Batch Processing Feature
Overview
The goal is to add support for efficient batch processing of inputs to the MLX-VLM library. This will allow users to process multiple images and text prompts simultaneously to generate corresponding outputs in a single batch, improving performance.
Use cases:
- Generating captions for a large dataset of images.
- Localizing objects or regions in a batch of images based on textual descriptions.
- Classifying a large number of images into predefined categories, considering accompanying text information.
- Answering questions based on a batch of images (single and multiple question prompts).
- Video processing.
Note: Tag @Blaizzy for code reviews and questions.
Requirements
Support batched inputs:
- Accept a batch of images as input, provided as a list or array of image objects.
- Accept a batch of text prompts as input, provided as a list or array of strings.
- Accept a single text prompt as input, provided as a string.
Perform batch processing:
- Process the batch of images and text prompts simultaneously (async) using the MLX-VLM model.
- Utilize parallel processing or GPU acceleration to optimize batch processing performance.
- Ensure that the processing of one input in the batch does not affect the processing of other inputs.
Generate batched outputs:
- Return the generated outputs for each input in the batch.

* _Problem to work on_:
Going by the batch processing feature text, explain why support for efficient batch processing is to be added to the MLX-VLM library. Use one to three sentences.

* _Given information_:
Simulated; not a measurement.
{"formula": "Y2Co4GaGe3", "space_group": "P-4m2", "property": "altermagnetism and spin splitting", "method": {"name": "r²SCAN", "program": "dft", "known_error": "Its classing of a given order agreed with a second analysis for all 137 antiferromagnets in our tests, so it is as sure as the calculated order and structure."}, "notes": ["The remaining notes are on the crystal's structure and ground state.", "r²SCAN puts the magnetic metals Cr, Fe and Co too low in energy beside many of their compounds, so one that has been made can seem unstable, most of all where that element is among its competing phases.", "r²SCAN can give a metal moments that are too large, or that the real one lacks, and can choose the wrong order."], "caution": "The crystal's structure or ground state is in some doubt; see the notes after the results.", "values": {"is_altermagnet": false, "largest_spin_moment_within_a_sphere_μB": 1.34}, "structure": {"cell": {"a": 4.009, "c": 9.838}, "sites": [["Y", "2g", 0, 0.5, 0.253], ["Co", "1a", 0, 0, 0], ["Co", "1b", 0.5, 0.5, 0], ["Co", "2g", 0, 0.5, 0.6307], ["Ga", "1c", 0.5, 0.5, 0.5], ["Ge", "1d", 0, 0, 0.5], ["Ge", "2g", 0, 0.5, 0.8677]], "relaxed_in": "r²SCAN", "starting_structure": "a calculated one from the Alexandria database"}, "ground_state": {"method": "r²SCAN", "program": "dft", "energy_above_hull_meV_per_atom": 69, "magnetic_order": "antiferromagnetic"}, "notes_on_the_results": {"notes": ["In the calculated order, spins are opposed in half of the Co1–Co2 pairs at 2.83 Å and in half of the Co3–Co3 pairs at 3.83 Å. An element's sites are numbered as they come in the structure. The real crystal's pattern can be another.", "It isn't an altermagnet, since a translation takes one spin's atoms to the other's, which makes the two spins' bands the same at every k-point. None of the orders that were searched is one.", "The remaining notes are on the crystal's structure and ground state.", "In its magnetic order, a distortion strains the crystal by up to 0.5% and shifts atoms by up to 0.02 Å, which is averaged out in the structure that is given."]}}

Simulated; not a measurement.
{"formula": "Zn3In2Se6", "space_group": "P3m1", "property": "band gap", "method": {"name": "HSE06, without phonons or spin–orbit coupling, but for the values that name the coupling", "program": "dft", "known_error": "In our tests on 27 semiconductors to which it gave under 1 eV, HSE06 missed the measured gap by 0.2 eV on average."}, "notes": ["The change that spin–orbit coupling makes to the gap is from HSE06 made self-consistent with it.", "In our tests on 16 gaps under 4 eV, HSE06 with the coupling was 0.2 eV narrower than measured on average, and it can be 1 eV narrower in an ionic crystal."], "structure": {"cell": {"a": 4.026, "c": 19.247}, "sites": [["Zn", "1a", 0, 0, 0], ["Zn", "1a", 0, 0, 0.425], ["Zn", "1b", "1/3", "2/3", 0.5925], ["In", "1b", "1/3", "2/3", 0.1822], ["In", "1c", "2/3", "1/3", 0.7972], ["Se", "1a", 0, 0, 0.2417], ["Se", "1a", 0, 0, 0.5571], ["Se", "1a", 0, 0, 0.8771], ["Se", "1b", "1/3", "2/3", 0.0455], ["Se", "1b", "1/3", "2/3", 0.3856], ["Se", "1b", "1/3", "2/3", 0.7243]], "relaxed_in": "r²SCAN+rVV10", "starting_structure": "a calculated one from the Alexandria database"}, "values": {"band_gap_eV": 0.4, "gap_type": "direct", "valence_top_at": "Γ", "conduction_bottom_at": "Γ", "least_direct_gap_eV": 0.4, "band_gap_with_spin_orbit_eV": 0.28, "least_direct_gap_with_spin_orbit_eV": 0.28}, "ground_state": {"method": "r²SCAN+rVV10", "program": "dft", "energy_above_hull_meV_per_atom": 66, "band_gap_eV": 0.05, "magnetic_order": "none"}, "notes_on_the_results": {"notes": ["The valence bands are as high at A, to within 0.01 eV."]}, "run_times": {"this_property": ["HSE06 single point with band energies, 4 runs (11 atoms): from 27 s (36 k-points, bands at 2 k-points) to 76 s (98 k-points, bands at 4 k-points) on 16 vCPUs (AMD EPYC), summing to 3.3 min.", "r²SCAN+SOC single point with band energies (11 atoms, 144 k-points, with a search for the band edges over many further k-points): 31 s on 16 vCPUs (AMD EPYC).", "HSE06+SOC single point with band energies, 3 runs (11 atoms, 36 k-points): from 2.6 min (bands at 2 k-points) to 3.2 min (bands at 3 k-points) on 32 vCPUs (AMD EPYC), summing to 8.9 min.", "r²SCAN single point, 2 runs (11 atoms): 9 s (36 k-points) and 29 s (441 k-points) on 4 vCPUs (AMD EPYC).", "r²SCAN single point with band energies (11 atoms, 200 k-points, bands at 115 k-points): 17 s on 16 vCPUs (AMD EPYC).", "r²SCAN single point with band energies (11 atoms, 200 k-points, bands at 13 k-points): 22 s on 4 vCPUs (AMD EPYC).", "Together these used 5.9 vCPU-hours."]}}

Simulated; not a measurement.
{"formula": "BaAgSF", "space_group": "P4/nmm", "property": "infrared spectrum", "method": {"name": "r²SCAN, from the harmonic vibrations at Γ and the Born charges", "program": "dft", "known_error": "In our tests of r²SCAN on 200 measured infrared and Raman lines of 41 crystals, half of the frequencies were within 1.6% and nine in ten within 7%, soft ones worst, but no intensity was compared with a measurement."}, "notes": ["By symmetry, the optical modes are 2A1g + 2B1g + 4Eg, seen in Raman spectra alone; and 3A2u + 3Eu, seen in infrared spectra alone.", "The lines are at their harmonic, transverse frequencies. Stability away from Γ wasn't calculated. Only some are described one by one, mostly the strongest. Intensities are areas, averaged over directions and for a mole of the formula as it's written. A relative one has the largest as 100. Brackets give the direction of the field that is absorbed. Only the main shares of the kinetic energy are given. A line with no motion named may still stretch bonds.", "The remaining notes are on the crystal's structure and ground state.", "r²SCAN puts Cu's and Ag's filled d levels too high, so such a compound's gap is typically 0.6 to 1.1 eV too narrow, and can close."], "values": {"infrared_active_lines": 6, "strongest_line_cm-1": 127, "its_intensity_km_per_mol": 473, "total_intensity_km_per_mol": 1155, "highest_polar_longitudinal_frequency_cm-1": 353, "lines": [{"frequency_cm-1": 44, "symmetry": "Eu (⊥ c)", "relative_intensity": 3, "raman_active": false, "kinetic_energy": "Ag 62%, Ba 32%"}, {"frequency_cm-1": 86, "symmetry": "A2u (∥ c)", "relative_intensity": 3, "raman_active": false, "kinetic_energy": "Ag 49%, Ba 44%"}, {"frequency_cm-1": 127, "symmetry": "Eu (⊥ c)", "relative_intensity": 100, "raman_active": false, "kinetic_energy": "S 87%", "motion": "stretches Ag–S"}, {"frequency_cm-1": 156, "symmetry": "A2u (∥ c)", "relative_intensity": 51, "raman_active": false, "kinetic_energy": "S 69%", "motion": "stretches Ag–S"}, {"frequency_cm-1": 205, "symmetry": "Eu (⊥ c)", "relative_intensity": 53, "raman_active": false, "kinetic_energy": "F 89%", "motion": "stretches Ba–F"}, {"frequency_cm-1": 293, "symmetry": "A2u (∥ c)", "relative_intensity": 34, "raman_active": false, "kinetic_energy": "F 78%, S 15%", "motion": "stretches Ba–F"}], "all_absorbing_lines_cm-1": [44, 86, 127, 156, 205, 293], "their_relative_intensities": [3, 3, 100, 51, 53, 34]}, "structure": {"origin_choice": 2, "cell": {"a": 4.245, "c": 9.367}, "sites": [["Ag", "2a", 0.75, 0.25, 0], ["Ba", "2c", 0.25, 0.25, 0.3339], ["S", "2c", 0.25, 0.25, 0.8238], ["F", "2b", 0.75, 0.25, 0.5]], "relaxed_in": "r²SCAN", "starting_structure": "a calculated one from the Materials Project"}, "ground_state": {"method": "r²SCAN", "program": "dft", "energy_above_hull_meV_per_atom": 0, "magnetic_order": "none"}, "notes_on_the_results": {"notes": ["The Born charges, as means over directions and each element's atoms, are 0.98 for Ag, 2.94 for Ba, −2.24 for S and −1.69 for F."]}, "run_times": {"this_property": ["r²SCAN DFPT Γ-point phonons, permittivity and Born charges with their ground state (8 atoms, 100 k-points, 400-point k-mesh for the field's response in a reduced basis): 61 s on 16 vCPUs (AMD EPYC)."]}}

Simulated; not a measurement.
{"formula": "Ba6As2SeS", "space_group": "P2_1/c", "property": "magnetic ground state among collinear orders", "method": {"name": "r²SCAN+rVV10", "program": "dft", "known_error": "On insulators without a U in our tests, it told rightly whether a magnet has a net moment or is an antiferromagnet in 124 of 135, missed measured ordered moments by 0.4 μB on average, and gave an order to 9 of 22 that really have none. Its competing phases and elements may have used any of our builds. Put on one zero, their energies agreed within 0.13 meV per atom in nine of ten, but about one magnetic run in fifty ended in another state."}, "notes": ["The moments are spins alone, and a site's is that within a sphere whose radius is about 0.4 of its atom's shortest bond.", "A label such as Ba1 counts that element's sites, in the structure's order."], "caution": "Some of these results are doubtful; see the notes after them.", "structure": {"cell": {"a": 7.647, "b": 8.791, "c": 13.792, "beta": 122.96}, "sites": [["Ba", "4e", 0.0996, 0.0493, 0.2543], ["Ba", "4e", 0.2563, 0.6832, 0.0816], ["Ba", "4e", 0.4136, 0.1892, 0.0792], ["As", "4e", 0.3135, 0.113, 0.7523], ["Se", "2a", 0, 0, 0], ["S", "2d", 0.5, 0, 0.5]], "relaxed_in": "r²SCAN+rVV10", "starting_structure": "a calculated one from the Alexandria database"}, "values": {"magnetic_order": "antiferromagnetic", "kind_of_order_is_decided_in_this_method": true, "net_moment_μB_per_formula_unit": 0.0, "site_moments_μB": {"Ba1": [0.08, -0.08], "Ba2": [0.03, -0.03]}, "list_of_orders": [{"order": "the ground state's order", "energy_meV_per_magnetic_atom": -17.2}, {"order": "parallel spins", "energy_meV_per_magnetic_atom": 0}, {"order": "no moments", "energy_meV_per_magnetic_atom": 131}]}, "ground_state": {"method": "r²SCAN+rVV10", "program": "dft", "energy_above_hull_meV_per_atom": 90}, "notes_on_the_results": {"notes": ["By their coarse meshes of k-points, the list's energies can be several meV off.", "Spins are parallel out to 4.63 Å, and opposed in all of the Ba1–Ba1 pairs at 6.25 Å and in none at 6.37 Å. The spins form (100) layers 1.3 to 5.1 Å apart, two up and two down.", "This is the lowest state found from seven collinear starts. The list's distances and energies, per magnetic atom, are from rougher runs with fewer k-points, on the structure relaxed from parallel spins. With the two compared states relaxed and with the full k-points, this state lies 17.5 meV per magnetic atom below parallel spins. Most of the moment lies outside the spheres of the atoms that count as magnetic, so these energies aren't couplings between those atoms' spins. The atoms that count as magnetic here are 1/3 of the Ba.", "In r²SCAN+rVV10, a gap as narrow as this crystal's is often half the real one, or less."]}}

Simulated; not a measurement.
{"formula": "Sn8Sb4Te3", "space_group": "C2/m", "property": "electric field gradients and quadrupole couplings", "method": {"name": "r²SCAN+rVV10", "program": "dft", "known_error": "In our tests on 74 crystals, 83 quadrupole couplings of various elements lay typically 10% from the measured ones, and within 25% four times in five, though small ones can be far off."}, "notes": ["Spin–orbit coupling is left out, which can move the gradients at and beside Sn, Sb and Te. In our tests it moved some heavy elements' by next to nothing, and Bi's in Bi₂Se₃ by over half."], "caution": "Some of these results are doubtful; see the notes after them.", "values": {"sites": null}, "structure": {"cell": {"a": 12.321, "b": 12.291, "c": 8.714, "beta": 134.58}, "sites": [["Sn", "4g", 0, 0.2454, 0], ["Sn", "4h", 0, 0.2494, 0.5], ["Sn", "4i", 0.2449, 0, 0.4924], ["Sn", "4i", 0.2519, 0, 0.0115], ["Sb", "2a", 0, 0, 0], ["Sb", "2d", 0, 0.5, 0.5], ["Sb", "4e", 0.25, 0.25, 0], ["Te", "2b", 0, 0.5, 0], ["Te", "4f", 0.25, 0.25, 0.5]], "relaxed_in": "r²SCAN+rVV10", "starting_structure": "a calculated one from the Alexandria database"}, "ground_state": {"method": "r²SCAN+rVV10", "program": "dft", "energy_above_hull_meV_per_atom": 95, "magnetic_order": "none"}, "notes_on_the_results": {"notes": ["The gradients are for atoms at rest. Vzz is the tensor's principal value of largest size, in 10²¹ V/m², and η its asymmetry. C_Q is the size of eQVzz/h, for ¹²¹Sb, which has spin 5/2 and Q = −543 mb (Stone, IAEA, INDC(NDS)-0833, 2021). A site's number counts its element's sites in the structure's order. None is given as a value, since a gradient at Sb didn't settle.", "The gradient at Sb1 didn't settle, since its Vzz of about +5.19 changes by 1.64 on a coarser mesh of k-points.", "At Sb2, Vzz = −1.60 at 29° to its shortest bond (to Sn) and η = 0.76, so ¹²¹Sb has C_Q = 21.1 MHz and its highest NQR line at 5.80 MHz. A coarser mesh of k-points changes it by 11%.", "At Sb3, Vzz = +6.14 at 30° to its shortest bond (to Sn) and η = 0.74, so ¹²¹Sb has C_Q = 80.6 MHz and its highest NQR line at 22.3 MHz. A coarser mesh of k-points changes it by 16%.", "By Löwdin's projections, Sb2's p orbital along the axis of Vzz holds 1.15 electrons, and the two across it 1.14 each on average; Sb3's p orbital along the axis of Vzz holds 1.09 electrons, and the two across it 1.13 each on average. These counts move charge from anions to cations, so they compare only between sites with like neighbours, and to about 0.03 electron. In our tests an imbalance of under 0.2 electron followed the gradient poorly.", "Vzz at other sites: Sn1 +9.33 (with η = 0.83, so of unsure sign), Sn2 −9.07, Sn3 +4.59, Sn4 −6.52, Te1 +4.12, Te2 +3.86. Vzz at Te1 is unsure, since it changes much with the k-points.", "At another element's site that isn't called unsure, a coarser mesh of k-points may change the gradient by up to a quarter, or by 0.04 × 10²¹ V/m² where it is small."]}, "run_times": {"this_property": ["r²SCAN+rVV10 single point with electric field gradients, 2 runs (15 atoms): 34 s (192 k-points) and 70 s (432 k-points) on 16 vCPUs (Intel Xeon).", "r²SCAN+rVV10 single point (15 atoms, 192 k-points): 48 s on 16 vCPUs (Intel Xeon).", "Together these used 41 vCPU-minutes."]}}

* _Answer space_:
Batch processing will allow users to process multiple images and text prompts simultaneously and generate the corresponding outputs in a single batch, which improves performance.